## Assignment
Use the message about the nsd zone 168.192.in-addr.arpa to answer these questions.
1. What kind of record was added at the top of the zone?
2. Which stub-addr value is given in the stub-zone configuration?
3. What zonefile is listed for the zone?

## Given text
____
As I noted earlier, I do have a nsd zone named 168.192.in-addr.arpa, but
your comments got me to thinking that perhaps what's missing is some kind
of data at the 168.192.in-addr.arpa level. Just now, I edited the zone to
add a TXT record at the top. It now looks like this:
$TTL 3D
@ SOA ...
NS ...
NS ...
TXT "some text" ; <=== NEW!!!
$ORIGIN 1.168.192.in-addr.arpa.
1 PTR ...
...
Then, I reconfigured unbound to treat it as a stub-zone instead of a
forward-zone:
stub-zone:
name: "168.192.in-addr.arpa"
stub-addr: 192.168.1.5@5053
Success! No lame queries or timeouts.
Thanks,
Dave
zone:
name: "168.192.in-addr.arpa"
zonefile: "168.192.in-addr.arpa.zone"
This consolidated zone is structured thusly:
$TTL 3D
@ SOA ...
NS ...
NS ...
$ORIGIN 1.168.192.in-addr.arpa.
1 PTR ...
...
____
## Dataset records

LAK on r2SCAN geometries predicts that an O atom (bonded to 3 In and 1 Ga at 1.83 to 2.35 Å) in underdense amorphous InGaZnO<sub>4</sub> of density 5.24 g/cm³ (melt-quench model no. 7, without defects) (remark: such values missed their lab check; a learned potential made the glass) has a C_Q (e²qQ/h) of ¹⁷O of -2.63 MHz.

r²SCAN predicts that an O atom (bonded to 3 In and 1 Zn at 2.01 to 2.23 Å) in amorphous In-Ga-Zn-O (In:Ga:Zn = 2:1:1) (melt-quench model no. 7, without defects) (remark: such values missed their lab check; a learned potential made the glass) has a C_Q (e²qQ/h) of ¹⁷O of -1.77 MHz and an EFG tensor asymmetry of 0.76.

r²SCAN gives an O atom (bonded to 2 In, 1 Ga and 1 Zn at 1.88 to 2.29 Å) in amorphous In-Ga-Zn oxide (In:Ga:Zn = 2:1:2) (defect-free, quenched sample 4) (remark: such values missed their lab check; a learned potential made the glass) a C_Q (e²qQ/h) of ¹⁷O of 2.33 MHz and an EFG tensor asymmetry of 0.67.

r2SCAN with semicore states gives an O atom (bonded to 3 In and 1 Zn at 2.12 to 2.19 Å) in amorphous In-Zn oxide (In:Zn = 1:3) (defect-free, quenched sample 4) (remark: such values missed their lab check; a learned potential made the glass) a C_Q (e²qQ/h) of ¹⁷O of 3.99 MHz.

r²SCAN predicts that an O atom (bonded to 1 In and 2 Ga; 3.21 Å from the defect) at an O vacancy holding one H (charge -1; as H on metal; the missing O was bonded to 2 Ga and 1 Zn; nearest metals Zn at 1.9 Å, Ga at 2.0 Å, Ga at 2.7 Å, Ga at 3.2 Å and In at 3.4 Å) in amorphous In-Ga-Zn-O (In:Ga:Zn = 1:3:2) (remark: such values missed their lab check; a learned potential made the glass; metals trap two of the electrons, and in HSE06 such forms are almost never as stable as charge +1) has a C_Q (e²qQ/h) of ¹⁷O of 5.19 MHz and an EFG tensor asymmetry of 0.49.

HSE06 on r2SCAN geometries gives an O atom (bonded to 2 In and 1 Ga; 2.62 Å from the defect) at an O vacancy holding two H (charge +2; as one H on metal and a hydroxyl; the missing O was bonded to 1 In, 1 Ga and 2 Zn; nearest metals Ga at 1.8 Å, Zn at 2.1 Å, In at 2.5 Å, Zn at 2.9 Å and Zn at 3.5 Å) in amorphous In-Ga-Zn-O (In:Ga:Zn = 4:2:3) (remark: such values missed their lab check; a learned potential made the glass) a C_Q (e²qQ/h) of ¹⁷O of -4.43 MHz.

LAK on r2SCAN geometries predicts that an O atom (neighbours Zn at 1.91 Å (which has 4 O), In at 2.04 Å (5 O), In at 2.10 Å (5 O); 3.45 Å from the defect) at an O vacancy holding one H (charge -1; as H on metal; the missing O was bonded to 2 In and 1 Ga; nearest metals Ga at 2.0 Å, In at 2.7 Å, In at 3.0 Å, In at 3.1 Å and In at 3.4 Å) in amorphous In-Ga-Zn oxide (In:Ga:Zn = 10:1:1) (remark: such values missed their lab check; a learned potential made the glass; it may ionize in a larger cell; metals trap two of the electrons, and in HSE06 such forms are almost never as stable as charge +1; includes a lasting rearrangement of the glass) has a C_Q (e²qQ/h) of ¹⁷O of 4.75 MHz and an EFG tensor asymmetry of 0.52.

LAK on r2SCAN geometries predicts that an O atom (of a hydroxyl; neighbours Ga at 1.88 Å (which has 4 O), Ga at 1.96 Å (4 O); H at 0.991 Å; 0.99 Å from the defect) at interstitial H (charge +1; as a hydroxyl; nearest metals Ga at 2.4 Å, Ga at 2.4 Å, In at 2.9 Å, In at 3.1 Å and Ga at 3.1 Å) in amorphous In-Ga-Zn-O (In:Ga:Zn = 2:2:1) (remark: such values missed their lab check; a learned potential made the glass) has a C_Q (e²qQ/h) of ¹⁷O of 6.60 MHz and an EFG tensor asymmetry of 0.80.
____
## Response below
1. A TXT record.
2. 192.168.1.5@5053
3. "168.192.in-addr.arpa.zone"